The following limit can be simplified using the L'Hôpital's rule: $$\lim_{p\rightarrow 0} \frac{1}{p}\left[\log\left(\int_\Omega f(\mathbf{x})^p\,dV\right) - \log\left(V(\Omega)\right)\right] = \lim_{p\rightarrow 0} \frac{d}{dp}\left[\log\left(\int_\Omega f(\mathbf{x})^p\,dV\right)\right] =\\= \lim_{p\rightarrow 0} \left[\frac{1}{\displaystyle \int_\Omega f(\mathbf{x})^p\,dV}\,\int_\Omega \log(f(\mathbf{x}))\,f(\mathbf{x})^p\,dV\right] = \frac{1}{V(\Omega)}\,\int_\Omega \log(f(\mathbf{x}))\,dV =\\= M_1(\log(f))$$

Therefore, $\boxed{M_0(f) = \exp(M_1(\log(f)))}$.

I had stated that: "If the expression is valid, it seems to me that, if exists $\mathbf{x_0} \in \Omega$ such that $f(\mathbf{x_0}) = 0$, then all means with $p\leq 0$ will be the same: $M_{-\infty} = ... = M_{-2}(f) = M_{-1}(f) = M_{0}(f) = \min\limits_{\Omega}(f) = 0$.". However, I see now that this is not true.

For example, it seems that $f(x) = |x|^n$, with $n>0$, will have $M_{p} = 0$ in any domain containing the origin only for $p \leq -1/n$. It seems that for a single point $\mathbf{x_0} \in \Omega$ such that $f(\mathbf{x_0}) = 0$ to be enough to all means with $p\leq 0$ be $0$, $f$ would have to be flat in $\mathbf{x_0}$.

Still, I am not sure if the inequalities are valid for a function which can be $0$ at some point. So I add to the original question: are these properties valid for a function $f(\mathbf{x})\geq0$ defined over a domain $\Omega$?

Answer 1

Yes, the power mean inequality $M_p(f) \le M_q(f)$ is valid for all $p, q \in [-\infty, \infty]$ and all measurable functions $f \ge 0$, provided we adopt the conventions $0^{-1} = \infty, \infty^{-1} = 0, \log(0) = -\infty$, etc. For real $p, q \ne 0$ this can be shown using Jensen's inequality applied to the function $x \mapsto x^{q/p}$, which is convex when $q > 0$ and concave when $q < 0 $. In the case where $p$ or $q$ is zero, assuming $M_0(f) = \exp(M_1(\log f))$ exists, this follows from Jensen's inequality applied to the $\log$ function.

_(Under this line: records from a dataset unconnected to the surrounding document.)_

Approximate values: calculated results with some random noise added.

Checked the approximate HSE binding energy of the complex ((Au_Si–Si_i)^{-} from Au_Si^{-} + Si_i^{0}, isolated defects minus complex) for the gold–silicon complex (Au_Si–Si_i) in Si (silicon) and got about 3.17 eV.
Approximate r²SCAN predicts the binding energy of the complex ((C_N–Si_Ga)^{0} from C_N^{-} + Si_Ga^{+}, isolated defects minus complex) for the carbon–silicon complex (C_N–Si_Ga) in GaN (gallium nitride) to be 0.7 eV.
For a system consisting of the lanthanum–scandium complex (La_Hf–Sc_Hf) in ordered Hf0.5Zr0.5O2 (Pc, ordered mixed crystal), the approximate HSE binding energy of the complex (E_F at midgap, isolated defects minus complex) is about 0.0 eV.
System: Hf on Si's site next to Si on N's site in β-Si3N4 (P63/m); functional: approximate r²SCAN; binding energy of the complex ((Hf_Si–Si_N)^{2-} from Hf_Si^{-} + Si_N^{-}, isolated defects minus complex): -0.4 eV.
The predicted binding energy of the complex ((Al_Hf–Ba_Hf)^{3-} from Al_Hf^{-} + Ba_Hf^{2-}, isolated defects minus complex) for Al on Hf's site next to Ba on Hf's site in monoclinic HfO2 (P21/c), using approximate HSE, is about 0.2 eV.
Approximate r²SCAN predicts the binding energy of the complex ((Zn_Ga–Zn_Ga)^{2-} from Zn_Ga^{-} + Zn_Ga^{-}, isolated defects minus complex) for Zn on Ga's site next to Zn on Ga's site in InGaZnO4 (P2/m, an ordered alloy) to be about -0.34 eV.
Approximate HSE predicts the binding energy of the complex (E_F at midgap, isolated defects minus complex) for the lanthanum–sodium complex (La_Sr–Na_Sr) in tetragonal strontium titanate (I4/mcm) (remark: sensitive to the host's soft mode; the perfect host can distort, which the reference lacks) to be -0.30 eV.
[approximate HSE] The binding energy of the complex ((V_O–V_Si)^{3-} from V_O^{+} + V_Si^{4-}, isolated defects minus complex) for the vacancy–vacancy complex (V_O–V_Si) in zircon-type hafnium silicate (remark: v_O–v_Si can rearrange into a lower defect; v_Si(-4) may not be converged; v_Si can rearrange into a lower defect) is 3.8 eV.
Our approximate r²SCAN estimate of the binding energy of the complex ((N_Ge–O_i)^{0} from N_Ge^{0} + O_i^{0}, isolated defects minus complex) for the nitrogen–oxygen complex (N_Ge–O_i) in Ge (germanium) is 0.5 eV.
Within approximate r²SCAN, the binding energy of the complex ((F_O–La_Zr)^{+} from F_O^{+} + La_Zr^{0}, isolated defects minus complex) for the fluorine–lanthanum complex (F_O–La_Zr) in monoclinic zirconia comes to about -0.36 eV.
The approximate HSE data give the binding energy of the complex ((C_Al–Ga_Al)^{4-} from C_Al^{3-} + Ga_Al^{-}, isolated defects minus complex) for the carbon–gallium complex (C_Al–Ga_Al) in sapphire (alumina) (remark: C_Al–Ga_Al(-4) has rearranged away from the named sites; the host may rearrange around C_Al–Ga_Al(-4); C_Al–Ga_Al(-4) may not be converged; the host may rearrange around C_Al(-3)) as about 2.6 eV.
The entry for the vacancy–vacancy complex (V_Te–V_Zn) in ZnTe (zinc telluride) (remark: v_Te can rearrange into a lower defect) records the approximate HSE binding energy of the complex ((V_Te–V_Zn)^{0} from V_Te^{2+} + V_Zn^{2-}, isolated defects minus complex) as 1.86 eV.
Going by approximate r²SCAN, the binding energy of the complex ((Be_Ga–In_Ga)^{-} from Be_Ga^{-} + In_Ga^{0}, isolated defects minus complex) for the beryllium–indium complex (Be_Ga–In_Ga) in beta-gallium oxide (C2/m) should be about 0.20 eV.
This section concerns Al on Y's site next to a vacancy of O in cubic Y2O3 (Ia-3), whose binding energy of the complex ((Al_Y–V_O)^{0} from Al_Y^{0} + V_O^{0}, isolated defects minus complex) in approximate r²SCAN is about 0.31 eV.
Note on the lanthanum–vacancy complex (La_Hf–V_O) in polar orthorhombic hafnium oxide (Pca21): binding energy of the complex ((La_Hf–V_O)^{+} from La_Hf^{-} + V_O^{2+}, isolated defects minus complex) with approximate PBE0 is about 1.09 eV.

Estimated by a model fitted to DFT

| compound | functional | remark | work of separation [J/m²] |
|---|---|---|---|
| CoSn$_{2}$(101) on top of Ba$_{2}$SnO$_{4}$(001) | ML-estimated r2SCAN+rVV10 | this method failed a lab check: work of separation | 0.7 |
| Pt$_{6}$Si$_{5}$(001) on top of K$_{3}$OI(100) | ML-estimated r2SCAN+rVV10 | this method failed a lab check: work of separation | 1.7 |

Surrogate-model predictions

| Crystal | Symmetry | Case | Method | Remark | Result |
|---|---|---|---|---|---|
| monoclinic zirconia | #14 | Fe$_{\mathrm{Zr}}$–Mg$_{\mathrm{Zr}}$ pair | ML-estimated hybrid DFT (HSE06) | shallow levels aren't counted | transition level above valence band (+1/0) 0.75 eV |
| α-alumina | #167 | Ta$_{\mathrm{Al}}$–H$_{\mathrm{i}}$ pair | estimated hybrid DFT (HSE06) | shallow levels aren't counted | transition level above valence band (-1/-2) 7.78 eV |
| HfO2 | Pca21 | interstitial Fe next to interstitial H | ML-estimated hybrid DFT (HSE06) | shallow levels aren't counted | transition level above valence band (-1/-3) 5.46 eV |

Estimated by a model fitted to DFT

At the estimated r²SCAN+rVV10 level, MoB2(10-11) on a Mo2GaC(10-12) substrate shows a W_sep of 4.33 J/m².

At the estimated r²SCAN+rVV10 level, Rb2PtCl6(111) on a Pd3P2S8(0001) substrate shows a W_sep of 0.12 J/m².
Surrogate-model predictions

[estimated HSE06] silicon, complex of Zn on the Si sublattice and a single Mn interstitial at nearest-neighbour separation: equilibrium binding energy at mid-gap = 2.01 eV
[estimated HSE06] wurtzite GaN, Sc in place of one Ga atom paired with a Co_i interstitial: binding energy (Fermi level at mid-gap) = 0.27 eV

Calculated results with some random noise added

Q: What does approximate HSE06 give for a nearest-neighbor pair of Ca replacing a Hf atom and an Al_Hf substitution in monoclinic HfO2 (space group P21/c) (remark: the host may rearrange around Al_Hf–Ca_Hf(0); the host may rearrange around Al_Hf(+1); the host may rearrange around Ca_Hf(0))?
A: The binding energy (positive if they attract) (Fermi level at the host's own trapped hole's level) is 1 eV.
Surrogate-model predictions

Ni(111) on OsO2(110) (rutile structure) by ML-r2SCAN+rVV10 (remark: this method has passed no lab check, and failed one on pairs that react) -> separation work 2.5 J m-2
Fd3̄m Si(110)/Fd3̄m ZnAl₂O₄(100) interface by ML-r2SCAN+rVV10 -> ideal work of separation (W_sep) 2.9 J m-2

Machine-learning estimates, not calculations

[ML-estimated HSE06] 2H-WSe2, nearest-neighbor pair of a Ni_i interstitial and a K atom at an interstitial site: binding energy of the complex formed via K_i(+1) + Ni_i(0) → K_i–Ni_i(+1) = -0.03 eV
[surrogate HSE06] bulk 2H-MoS2, 1NN complex of substitutional Ga on the Mo site with a single In atom replacing Mo: complex binding energy for total charge -3 = -0.52 eV
[ML-predicted HSE06] monoclinic HfO2, C on Hf's site next to interstitial F: binding energy of the neutral pair = 1.22 eV
[ML-estimated HSE06] cuprite (Cu2O), F_i defect as a nearest neighbour of the F_O substitutional defect: charge-conserving binding energy for F_O(-1) + F_i(-1) → F_O–F_i(-2) = 0.01 eV
[estimated HSE06] quartz (SiO2) [P3221], Ga_Si-N_i pair: fixed-charge binding energy for Ga_Si(0) + N_i(+1) → Ga_Si–N_i(+1) = 2.29 eV
[ML-predicted HSE06] 4H-silicon carbide, vanadium at an interstitial site paired with Cl at an interstitial site: E_b ((Cl_i-vanadium_i)^-1 formed from Cl_i^-1 + vanadium_i^0, isolated defects minus complex) = 1.11 eV
[ML-HSE06] rock-salt MgO, S_O-Cu_i pair (remark: shallow levels aren't counted): ε(+2/+1) − E_V = 2.39 eV
[estimated HSE06] hexagonal La2O3 [P-3m1], C_La-Ti_La pair (remark: shallow levels aren't counted): energy of the -4/-5 transition below the conduction band bottom = 0.73 eV
[ML-predicted HSE06] cubic diamond (C), nearest-neighbor pair of substitutional lutetium on the carbon sublattice and gallium replacing a carbon atom (remark: shallow levels aren't counted): location of ε(+2/+1) above the valence band edge = 0.21 eV
[ML-HSE06] alpha-quartz GeO2 [P3121], nearest-neighbor pair of Hf in place of one Ge atom and substitutional Cd on the Ge sublattice: binding energy (positive if they attract) (Fermi level at mid-gap) = 0.18 eV
[surrogate HSE06] SnO2, interstitially diffusing Te in the 0 charge state, rutile: kinetic barrier to long-range diffusion = 0.61 eV
[surrogate HSE06] wurtzite BeO, La on Be's site next to Y on Be's site: binding energy (positive if they attract) (between neutral defects) = 2.28 eV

Calculated results with some random noise added

formula; system; method; charge-neutral pair binding energy [eV]
4H-SiC; interstitial F atom directly beside a single Ga atom replacing Si; approximate HSE06; 2.37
These calculated values have been blurred a little, so none is exact.

Method: approximate HSE06; property: transition level above valence band (+3/+2); structure: Al on Ga's site next to interstitial N in wurtzite GaN (P63mc); value: -0.07 eV.
What does approximate r2SCAN give for the transition level above valence band (+1/0) of a complex of a substitutional boron impurity at the silicon site and a substitutional boron impurity at the silicon site in beta-silicon nitride (P6$_{3}$/m, hexagonal) (remark: the host may rearrange around B_Si–B_Si(+1); the host may rearrange around B_Si–B_Si(0))? about 0.32 eV.
Using approximate r2SCAN, we find that the transition level above valence band (0/-1) for a complex of a gallium monovacancy and a substitutional oxygen impurity at the phosphorus site in cubic gallium phosphide is -0.37 eV.
The predicted transition level above valence band (0/-1) for a complex of a substitutional zinc impurity at the tin site and a substitutional antimony impurity at the tin site in rutile tin dioxide (P4$_{2}$/mnm, tetragonal), using approximate r2SCAN, is 0.22 eV.
The approximate r2SCAN value of the transition level above valence band (+3/+2) for a complex of a substitutional gallium impurity at the zirconium site and a substitutional carbon impurity at the oxygen site in monoclinic zirconia is 2.3 eV.
These calculated values have been blurred a little, so none is exact

approximate r2SCAN gives interstitially diffusing Ar with charge 0 in GaN (wurtzite) a migration barrier (within the (0 0 1) plane) of 1.35 eV.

Read every value below as a machine-learned estimate of what the stated method would give, not as a calculation or measurement. Some random noise has been added.

What does ML-predicted HSE06 give for the interstitial trapping energy of a single Ta interstitial trapped by the vacancy-dopant cluster Zn3V in diamond cubic Si (Fd$\bar{3}$m) (remark: all defects neutral)? 2.5 eV.
The entry for S<sub>Ge</sub>-W<sub>Ge</sub> in germanium records the ML-predicted HSE06 complex binding energy (neutral pair from neutral constituents, energy released on pairing) as 1.47 eV.
The ML-predicted r2SCAN result for the interfacial segregation energy of Re on SiGe(001) with the Nb interstitial at the interface (remark: an idealized interface) is about -2.2 eV.
In ML-predicted HSE06, the binding energy for neutral pair from neutral constituents (isolated defects minus complex) associated with substitutional tantalum on the silicon site complexed with palladium at an interstitial site in zinc blende SiGe (ordered arrangement of the alloy atoms) is 1.4 eV.

Machine-learning estimates, not calculations

orthorhombic MgGeN2 (010) deposited on orthorhombic LaBO3 (100)
functional: ML-estimated r2SCAN+rVV10
separation work: 1.3 J m⁻²

C2/m Pt3Si(10-1) on Pm-3m ScF3(110)
functional: ML-estimated r2SCAN+rVV10
remark: this method failed a lab check: work of separation
separation work: 0.7 J m⁻²

CaF2-type NiSi2 (111) deposited on rhombohedral RbTbSe2 (10-14)
functional: ML-estimated r2SCAN+rVV10
remark: this method failed a lab check: work of separation
separation work: 0.5 J m⁻²

monoclinic Nb2Se3 (10-1) deposited on cubic Sc4C3 (110)
functional: ML-estimated r2SCAN+rVV10
remark: this method failed a lab check: work of separation
separation work: 2 J m⁻²

Fm-3m ScS(100) on R-3m Sr3V2O8(01-12)
functional: ML-estimated r2SCAN+rVV10
remark: this method failed a lab check: work of separation
separation work: 1 J m⁻²

P-3m1 Nd2O2S(0001) on Pm-3m LaAlO3(110)
functional: ML-estimated r2SCAN+rVV10
separation work: 1.5 J m⁻²

fcc Cu (111) deposited on cubic SrO (100)
functional: ML-estimated r2SCAN+rVV10
remark: this method failed a lab check: work of separation
separation work: 0.8 J m⁻²

orthorhombic Mo2C (111) deposited on orthorhombic PtGe2 (010)
functional: ML-estimated r2SCAN+rVV10
separation work: 3.1 J m⁻²

I4/mcm Mo5Ge3(101) on R-3m AgScO2(0001)
functional: ML-estimated r2SCAN+rVV10
remark: this method failed a lab check: work of separation
separation work: 2.6 J m⁻²

hexagonal FeSn (0001) deposited on orthorhombic BaPd (010)
functional: ML-estimated r2SCAN+rVV10
separation work: 1.6 J m⁻²

Pnma Ni2Ge(100) on P41212 TeO2(101)
functional: ML-estimated r2SCAN+rVV10
remark: this method failed a lab check: work of separation
separation work: 0.8 J m⁻²

R-3m PdCoO2(01-12) on P-4m2 HgCdTe2(100) [zincblende (110)]
functional: ML-estimated r2SCAN+rVV10
remark: this method failed a lab check: work of separation
separation work: 0.7 J m⁻²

Machine-learning estimates, not calculations

When I4/mmm Pt2Si(112) on P21/m TiS3(001) is calculated with ML-r2SCAN+rVV10 (remark: this method failed a lab check: work of separation), the work of separation is 0.7 J/m².

We ran ML-r2SCAN+rVV10 on Fe<sub>3</sub>C (010) [Pnma] deposited on BaI<sub>2</sub> (001) [Pnma] (remark: this method failed a lab check: work of separation) and found that its work of separation is 0.63 J/m².

We ran ML-r2SCAN+rVV10 on TiPtGe (110) [F-43m] deposited on Co<sub>3</sub>O<sub>4</sub> (110) [Fd-3m] and found that its work of separation is 3.55 J/m².

We ran ML-r2SCAN+rVV10 on Pm-3m LaPb3(100) on P42/mmc PtS(101) (remark: this method failed a lab check: work of separation) and found that its work of separation is 2.13 J/m².

We ran ML-r2SCAN+rVV10 on Pnma Cr3C2(101) on Im-3m Li(110) and found that its work of separation is 2.14 J/m².

When Ir (111) [Fm-3m] deposited on TaRuSb (110) [F-43m] is calculated with ML-r2SCAN+rVV10 (remark: this method failed a lab check: work of separation), the work of separation is 4.38 J/m².

When CoGe<sub>2</sub> (110) [Cmce] deposited on YB<sub>6</sub> (110) [Pm-3m] is calculated with ML-r2SCAN+rVV10, the work of separation is 2.9 J/m².

We ran ML-r2SCAN+rVV10 on Co (10-11) [P6<sub>3</sub>/mmc] deposited on InSb (110) [F-43m] (remark: this method failed a lab check: work of separation) and found that its work of separation is 1.96 J/m².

Surrogate-model predictions

crystal; symmetry; case; theory; migration barrier [eV]
SiC; F-43m, no. 216; Ta hopping between interstitial positions, 3C, neutral charge state; ML-predicted r²SCAN; 1.62
zirconium oxide ZrO2; P21/c, no. 14; vanadium hopping between interstitial positions, monoclinic, 1+ charge state; surrogate r²SCAN; 2.66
Calculated results with some random noise added

Crystal & Space group & Case & Theory & Binding energy (positive if they attract) (La_Hf(0) + v_O(+2) → La_Hf–v_O(+2)) [eV] \\
\hline
HfO2 & Pca21 & substitutional La on the Hf site and a vacant O site side by side & approximate HSE06 & 0.71 \\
Estimated by a model fitted to DFT

tetragonal MoO2(101) grown on hexagonal WN(0001) by estimated r2SCAN+rVV10 -> work of separation per unit area 3.72 J/m^2
P42/mnm MnF2(100) on P-3m1 CaCd2Sb2(0001) by estimated r2SCAN+rVV10 -> work of separation per unit area 0.46 J/m^2
hexagonal ZrNi3(10-10) grown on tetragonal Mn2Au(110) by estimated r2SCAN+rVV10 -> work of separation per unit area 3.53 J/m^2
cubic ErSb(100) grown on tetragonal Ti5Si4(001) by estimated r2SCAN+rVV10 -> work of separation per unit area 1.79 J/m^2
cubic Laves phase HfMo2(111) grown on cubic NaF(100) by estimated r2SCAN+rVV10 (remark: this method failed a lab check: work of separation) -> work of separation per unit area 0.99 J/m^2
CrSi2-type TaGe2(10-10) grown on orthorhombic perovskite BaTiO3(010) by estimated r2SCAN+rVV10 (remark: this method failed a lab check: work of separation) -> work of separation per unit area 1.84 J/m^2
Pnma Cr3C2(100) on Im-3m Fe(100) by estimated r2SCAN+rVV10 -> work of separation per unit area 5.05 J/m^2
B2 SmRh(110) grown on tetragonal Mo5Si3(110) by estimated r2SCAN+rVV10 -> work of separation per unit area 3.46 J/m^2
Sn(100) on a CaCO3(10−14) substrate by estimated r2SCAN+rVV10 (remark: this method failed a lab check: a work of adhesion's change between two substrates) -> interface separation energy 0.35 J/m^2
I4/mcm Mo5Si3(110) on Imm2 Cu2GeTe3(010) by estimated r2SCAN+rVV10 -> work of separation per unit area 2.3 J/m^2
cubic CoGa(110) grown on cubic ZnGa2O4(100) by estimated r2SCAN+rVV10 (remark: this method failed a lab check: work of separation) -> work of separation per unit area 1.45 J/m^2
hexagonal WC(10-10) grown on tetragonal V3B2(100) by estimated r2SCAN+rVV10 -> work of separation per unit area 6.19 J/m^2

However, the limit of $M_p$ as $p \to 0$ is not necessarily equal to $M_0(f)$, which also may not exist since $\log f$ can take on both positive and negative values. A sufficient condition for $\lim_{p \to 0^+} M_p(f) = M_0(f)$ is that $M_q(f) < \infty$ for some $q \in (0, \infty)$. Similarly, a sufficient condition for $\lim_{p \to 0^-} M_p(f) = M_0(f)$ is that $M_q(f) > 0$ for some $q \in (-\infty, 0)$. A proof of this fact can be found at this M.SE answer (the comments contain some corrections on the application of convergence theorems).